The country is on the verge of recession and the Monti-led government has not yet announced the phase-two of its so-called 'Save Italy' plan. The plan should also include a radical reform of the labor market that will inevitably trigger discontent among business sectors and even more controversy in the political arena.
The national energy authority has announced that electricity and gas costs will rise respectively by 4.9% and 2.7%. As a consequence of these power bill hikes, the average Italian family will spend 54 more Euros on its energy bills in 2012. Furthermore, since Monday, fuel costs have skyrocketed to about 1.80 euro per liter, the highest price ever recorded.
Consumers' associations lament that soaring petrol prices will cost an average 202 Euros extra per person this year. They have described the current pricing as "dramatically high" and are calling for strikes in the coming days.
Reforms should be quickly implemented, according to economists but radical changes in Italy are never easy.Trade Unions and the government are at loggerheads over the labor market and pensions reforms.
Union leaders are worried that law changes would make it easier for companies to dismiss worker.

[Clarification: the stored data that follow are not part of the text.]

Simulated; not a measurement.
{"formula": "Li2In2SiSe6", "space_group": "Cc", "property": "relaxed structure and ground state", "method": {"name": "PBE", "program": "dft", "in_general": "The crystal is relaxed with density functional theory in a plane-wave PAW code, using PBE, a GGA functional, with spin. DFT starts from a learned potential's guess (PET-MAD or PET-OMat) where that lies near the starting structure, and from the starting structure too where the guess goes far. A few collinear magnetic orders are tried wherever a moment survives, and the relaxation keeps the starting symmetry unless such an order lowers it. All this is at 0 K, for perfectly ordered crystals, without zero-point energy, spin–orbit coupling, a Hubbard U or long-range dispersion forces."}, "structure": {"cell": {"a": 12.879, "b": 7.526, "c": 12.812, "beta": 109.84}, "sites": [["Li", "4a", 0, 0.1035, 0], ["Li", "4a", 0.2092, 0.3, 0.6634], ["In", "4a", 0.0188, 0.4048, 0.3103], ["In", "4a", 0.344, 0.0667, 0.0072], ["Si", "4a", 0.2732, 0.229, 0.2501], ["Se", "4a", 0.0158, 0.254, 0.4949], ["Se", "4a", 0.1985, 0.2587, 0.0622], ["Se", "4a", 0.2045, 0.0214, 0.8015], ["Se", "4a", 0.2262, 0.4756, 0.3294], ["Se", "4a", 0.3941, 0.2334, 0.62], ["Se", "4a", 0.4609, 0.2466, 0.3038]], "relaxed_in": "PBE", "starting_structure": "a measured one from the Crystallography Open Database", "before_relaxation": {"space_group": "Cc", "cell": {"a": 12.621, "b": 7.379, "c": 12.58, "beta": 109.7}, "sites": [["Li", "4a", 0, 0.099, 0], ["Li", "4a", 0.2094, 0.312, 0.6569], ["In", "4a", 0.0208, 0.4053, 0.3112], ["In", "4a", 0.3433, 0.0672, 0.0079], ["Si", "4a", 0.2745, 0.2318, 0.2524], ["Se", "4a", 0.0157, 0.2563, 0.4948], ["Se", "4a", 0.1995, 0.2632, 0.0634], ["Se", "4a", 0.2034, 0.0186, 0.8032], ["Se", "4a", 0.2287, 0.4793, 0.3331], ["Se", "4a", 0.3962, 0.2323, 0.6213], ["Se", "4a", 0.4631, 0.2473, 0.3029]]}}, "values": {"volume_Å3_per_atom": 26.55, "density_g_per_cm3": 4.24, "formation_energy_eV_per_atom": -0.759, "band_gap_eV": 1.5, "least_direct_gap_eV": 1.5, "magnetic_order": "none"}, "measured": ["Measured at an unlisted temperature: a = 12.621 Å, b = 7.379 Å, c = 12.580 Å and β = 109.70° (Yin et al., Inorganic Chemistry, 2012; COD 4329225). The relaxed volume is 5.9% larger. In the measured cell, the relaxed fractional coordinates put every atom within 0.13 Å of its measured place."], "notes_on_the_results": {"notes": ["Relaxed Li₂In₂SiSe₆: space group Cc, 22 atoms in the primitive cell, 26.55 Å³ per atom, 4.24 g/cm³", "Neighbours: Li1 has 4 Se (1 at 2.64, 2 at 2.67 and 1 at 2.70 Å) [LiSe₄, with angles of 87 to 122°]. Li2 has 4 Se (2 at 2.67, 1 at 2.71 and 1 at 2.76 Å) [LiSe₄, with angles of 89, 102, 117 and 121°]. In1 and In2 have 4 Se at 2.63 to 2.67 Å [InSe₄ tetrahedron, angles 92 to 118°]. Si has 4 Se (1 at 2.27, 2 at 2.28 and 1 at 2.29 Å) [SiSe₄ tetrahedron, angles 103 to 116°]. Se1 and Se5 have 2 In at 2.63 to 2.64 Å and 2 Li at 2.67 to 2.71 Å. Se2, Se3, Se4 and Se6 have 1 Si at 2.27 to 2.29 Å, 1 In at 2.64 to 2.67 Å and 1 Li at 2.64 to 2.76 Å. The shortest Li–Si distance is 3.72 Å, In–Si 3.73 Å and In–In 3.92 Å.", "DFT ends in this structure both from the starting structure and from a learned potential's guess.", "Formation energy: −0.759 eV per atom, from bcc Li (space group Im-3m), tetragonal In (space group I4/mmm), Si (space group Fd-3m) and trigonal Se (space group P3_121).", "Magnetism: no moments survive from a start with parallel spins.", "Band gap (PBE): 1.50 eV, direct, at Γ."]}, "run_times": {"this_calculation": ["The learned potential PET-MAD, first guess at the structure, which DFT may not use (22 atoms): 19 s on 4 vCPUs (AMD EPYC).", "PBE single point, 3 runs (22 atoms): from 36 s (64 k-points) to 53 s (24 k-points, spin-polarised) on 4 vCPUs (AMD EPYC), summing to 2.2 min.", "PBE relaxation (22 atoms, 18 k-points, 6 steps): 12 s on 16 vCPUs (AMD EPYC).", "PBE relaxation (22 atoms, 15 k-points, 5 steps): 26 s on 4 vCPUs (AMD EPYC).", "PBE single point with band energies (22 atoms, 18 k-points, bands at 60 k-points): 32 s on 16 vCPUs (Intel Xeon).", "PBE single point with band energies (22 atoms, 18 k-points, bands at 5 k-points): 21 s on 4 vCPUs (AMD EPYC).", "Together these used 25 vCPU-minutes."]}}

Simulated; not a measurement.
{"formula": "LaScSi", "space_group": "P4/nmm", "property": "relaxed structure and formation energy", "method": {"name": "r²SCAN", "program": "dft", "known_error": "On alloys and other crystals with few anions or none in our tests, it missed measured formation enthalpies by 0.05 eV per atom and volumes by 1.5% on average. Its competing phases and elements may have used any of our builds. Put on one zero, their energies agreed within 0.13 meV per atom in nine of ten, but about one magnetic run in fifty ended in another state."}, "notes": ["A learned potential took the relaxation's first steps, and DFT finished it. No distortion of lower symmetry was looked for, except any that an order of spins or orbitals brings, so the crystal may be unstable against one.", "The hull is built from a list of measured and predicted phases of these elements, in the same method. Most of those were relaxed by a learned potential and then loosely by DFT, which in a few left the potential's cell as it was.", "In our tests the cohesive energies of 22 transition metals missed by 0.4 eV per atom on average, and a compound carries its elements' errors in proportion.", "The states at the Fermi level are averaged over about 0.1 eV.", "The formation energy is relative to double hcp La, hcp Sc (ferromagnetic in r²SCAN, unlike the real metal; the moments lower that metal by about 40 meV per Sc atom) and diamond Si.", "r²SCAN can give a metal moments that are too large, or that the real one lacks, and can choose the wrong order."], "caution": "Some of these results are doubtful; see the notes after them.", "values": {"formation_energy_eV_per_atom": -0.701, "energy_above_hull_meV_per_atom": 0, "cohesive_energy_eV_per_atom": 4.91, "band_gap_eV": 0.0, "states_at_fermi_level_per_eV_per_atom": 0.6, "unenhanced_sommerfeld_coefficient_mJ_per_K2_per_mol_of_atoms": 1.4, "density_g_per_cm3": 4.59, "volume_Å3_per_atom": 25.56, "magnetic_order": "ferromagnetic", "kind_of_order_is_decided_in_this_method": true, "net_moment_μB_per_formula_unit": 1.65, "dimensions_of_bonding": 3, "is_polar": false, "nearest_neighbours_Å": {"Sc–Si": 2.85, "La–Si": 3.27}, "neighbours": {"La": "5 Si (4 at 3.27 and 1 at 3.31 Å), 4 Sc at 3.60 Å and 4 La at 3.84 Å", "Sc": "4 Si at 2.85 Å, 4 Sc at 3.10 Å and 4 La at 3.60 Å", "Si": "4 Sc at 2.85 Å and 5 La (4 at 3.27 and 1 at 3.31 Å)"}, "lowest_mixture_of_other_formulas": [{"formula": "Sc5Si3", "space_group": "P6_3/mcm", "share_of_atoms": 0.533, "formation_energy_eV_per_atom": -0.81, "structure_is_from": "the Materials Project"}, {"formula": "La5Si3", "space_group": "I4/mcm", "share_of_atoms": 0.356, "formation_energy_eV_per_atom": -0.676, "structure_is_from": "the Materials Project"}, {"formula": "La", "share_of_atoms": 0.111}], "energy_above_that_mixture_meV_per_atom": -28}, "structure": {"origin_choice": 2, "cell": {"a": 4.38, "c": 7.994}, "sites": [["La", "2c", 0.25, 0.25, 0.3581], ["Sc", "2a", 0.75, 0.25, 0], ["Si", "2c", 0.25, 0.25, 0.7722]], "relaxed_in": "r²SCAN", "before_relaxation": {"source": "a calculated one from the Alexandria database", "space_group": "P4/nmm", "origin_choice": 2, "cell": {"a": 4.363, "c": 7.95}, "sites": [["La", "2c", 0.25, 0.25, 0.3551], ["Sc", "2a", 0.75, 0.25, 0], ["Si", "2c", 0.25, 0.25, 0.7707]]}}, "notes_on_the_results": {"notes": ["Another structure of this formula, one from the Materials Project in space group I4/mmm, lies 1 meV per atom above the crystal, which counts as a tie, and has nearly the same volume."]}, "run_times": {"relaxation_and_ground_state": ["The learned potential PET-MAD, first guess at the structure, which DFT may not use (6 atoms): 10 s on 4 vCPUs (Intel Xeon).", "r²SCAN single point, 10 runs: from 6 s (6 atoms, 192 k-points, light settings) to 46 s (12 atoms, 128 k-points, spin-polarised, light settings) on 4 vCPUs (Intel Xeon), summing to 3.4 min.", "r²SCAN single point, 7 runs (spin-polarised): from 14 s to 25 s (both of those: 12 atoms, 128 k-points, light settings) on 16 vCPUs (Intel Xeon), summing to 2.1 min.", "r²SCAN relaxation, 2 runs (spin-polarised, 5 steps): 13 s (6 atoms, 294 k-points) and 23 s (12 atoms, 144 k-points) on 16 vCPUs (Intel Xeon).", "r²SCAN single point (6 atoms, 192 k-points, spin-polarised, light settings): 2.9 min on 4 vCPUs (Intel Xeon).", "r²SCAN single point with band energies (6 atoms, 576 k-points, bands at 160 k-points, spin-polarised): 17 s on 16 vCPUs (Intel Xeon).", "Together these used 74 vCPU-minutes."]}}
13.048, 9.159], [4.055, 8.443, 9.159], [0.0, 3.07, 7.0], [2.704, 26.095, 7.0], [0.0, 21.49, 7.0], [2.704, 16.885, 7.0], [0.0, 12.28, 7.0], [2.704, 7.675, 7.0], [1.352, 5.373, 7.092], [4.055, 0.768, 7.092], [1.352, 23.793, 7.092], [4.055, 19.188, 7.092], [1.352, 14.583, 7.092], [4.055, 9.978, 7.092], [2.704, 3.07, 7.092], [0.0, 26.095, 7.092], [2.704, 21.49, 7.092], [0.0, 16.885, 7.092], [2.704, 12.28, 7.092], [0.0, 7.675, 7.092], [4.055, 5.373, 7.092], [1.352, 0.768, 7.092], [4.055, 23.793, 7.092], [1.352, 19.188, 7.092], [4.055, 14.583, 7.092], [1.352, 9.978, 7.092]]}, "structure_after_dft": {"cell_A": [[5.407, 0.0, 0.0], [0.0, 27.63, 0.0], [0.0, 0.0, 28.379]], "symbols": ["S", "S", "Pd", "Pd", "S", "S", "S", "S", "Pd", "Pd", "S", "S", "S", "S", "Pd", "Pd", "S", "S", "S", "S", "Pd", "Pd", "S", "S", "S", "S", "Pd", "Pd", "S", "S", "Au", "Au", "Au", "Au", "Au", "Au", "Cu", "Cu", "Cu", "Cu", "Cu", "Cu", "Cu", "Cu", "Cu", "Cu", "Cu", "Cu", "Cu", "Cu", "Cu", "Cu", "Cu", "Cu", "Au", "Au", "Au", "Au", "Au", "Au", "Cu", "Cu", "Cu", "Cu", "Cu", "Cu", "Cu", "Cu", "Cu", "Cu", "Cu", "Cu", "Cu", "Cu", "Cu", "Cu", "Cu", "Cu", "Au", "Au", "Au", "Au", "Au", "Au", "Cu", "Cu", "Cu", "Cu", "Cu", "Cu", "Cu", "Cu", "Cu", "Cu", "Cu", "Cu", "Cu", "Cu", "Cu", "Cu", "Cu", "Cu", "Au", "Au", "Au", "Au", "Au", "Au", "Cu", "Cu", "Cu", "Cu", "Cu", "Cu", "Cu", "Cu", "Cu", "Cu", "Cu", "Cu", "Cu", "Cu", "Cu", "Cu", "Cu", "Cu", "Au", "Au", "Au", "Au", "Au", "Au", "Cu", "Cu", "Cu", "Cu", "Cu", "Cu", "Cu", "Cu", "Cu", "Cu", "Cu", "Cu", "Cu", "Cu", "Cu", "Cu", "Cu", "Cu", "Au", "Au", "Au", "Au", "Au", "Au", "Cu", "Cu", "Cu", "Cu", "Cu", "Cu", "Cu", "Cu", "Cu", "Cu", "Cu", "Cu", "Cu", "Cu", "Cu", "Cu", "Cu", "Cu"], "positions_A": [[3.411, 18.195, 21.269], [4.931, 20.912, 21.052], [5.54, 18.746, 20.475], [8.23, 21.479, 20.185], [6.025, 22.084, 19.632], [7.713, 19.239, 19.771], [3.253, 23.619, 20.953], [4.786, 26.353, 21.306], [5.364, 24.313, 20.27], [8.065, 27.086, 20.633], [5.878, 27.686, 20.145], [7.527, 25.014, 19.792], [3.145, 29.218, 21.376], [4.736, 32.011, 21.272], [5.26, 29.842, 20.654], [8.014, 32.56, 20.475], [5.84, 33.052, 19.77], [7.424, 30.365, 19.976], [3.219, 34.726, 21.052], [4.9, 37.432, 20.958], [5.326, 35.292, 20.185], [8.197, 38.126, 20.283], [6.039, 38.827, 19.807], [7.53, 35.902, 19.638], [3.369, 40.169, 21.309], [5.004, 43.033, 21.375], [5.495, 40.9, 20.64], [8.297, 43.657, 20.655], [6.134, 44.18, 19.978], [7.679, 41.5, 20.149], [2.752, 22.982, 17.593], [-0.079, 18.442, 17.61], [2.695, 13.784, 17.663], [-0.042, 9.168, 17.595], [2.788, 4.629, 17.609], [0.01, -0.031, 17.664], [4.035, 25.328, 17.645], [1.243, 20.77, 17.602], [3.912, 16.154, 17.593], [1.278, 11.489, 17.606], [4.038, 6.922, 17.618], [1.404, 2.311, 17.69], [-0.024, 23.012, 17.613], [2.65, 18.367, 17.667], [-0.033, 13.736, 17.593], [2.733, 9.197, 17.612], [5.466, 4.552, 17.668], [2.739, -0.079, 17.593], [1.421, 25.302, 17.603], [4.075, 20.736, 17.616], [1.299, 16.124, 17.692], [4.074, 11.513, 17.639], [1.461, 6.955, 17.601], [4.2, 2.339, 17.594], [0.0, 24.56, 15.547], [2.704, 19.955, 15.547], [5.407, 15.35, 15.547], [2.704, 10.745, 15.547], [5.407, 6.14, 15.547], [2.704, 1.535, 15.547], [1.352, 26.863, 15.529], [4.055, 22.258, 15.529], [1.352, 17.653, 15.529], [4.055, 13.048, 15.529], [1.352, 8.443, 15.529], [4.055, 3.838, 15.529], [2.704, 24.56, 15.529], [0.0, 19.955, 15.529], [2.704, 15.35, 15.529], [0.0, 10.745, 15.529], [2.704, 6.14, 15.529], [0.0, 1.535, 15.529], [4.055, 26.863, 15.529], [1.352, 22.258, 15.529], [4.055, 17.653, 15.529], [1.352, 13.048, 15.529], [4.055, 8.443, 15.529], [1.352, 3.838, 15.529], [2.704, 26.095, 13.429], [5.407, 21.49, 13.429], [2.704, 16.885, 13.429], [5.407, 12.28, 13.429], [2.704, 7.675, 13.429], [5.407, 3.07, 13.429], [4.055, 0.768, 13.43], [1.352, 23.793, 13.43], [4.055, 19.188, 13.43], [1.352, 14.583, 13.43], [4.055, 9.978, 13.43], [1.352, 5.373, 13.43], [0.0, 26.095, 13.43], [2.704, 21.49, 13.43], [0.0, 16.885, 13.43], [2.704, 12.28, 13.43], [0.0, 7.675, 13.43], [2.704, 3.07, 13.43], [1.352, 0.768, 13.43], [4.055, 23.793, 13.43], [1.352, 19.188, 13.43], [4.055, 14.583, 13.43], [1.352, 9.978, 13.43], [4.055, 5.373, 13.43], [0.0, 0.0, 11.314], [2.704, 23.025, 11.314], [0.0, 18.42,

They have warned that social tensions risk bubbling in the next few months if the government does not take Unions' concerns on board.
As for Monti, he needs to act quickly to steer the country out of the crisis.
Italians are demanding more courageous measures to cut public spending and to revive growth. If their demands were not heard by the politicians they elected will this government of appointed technocrats be responsive to the people's calls?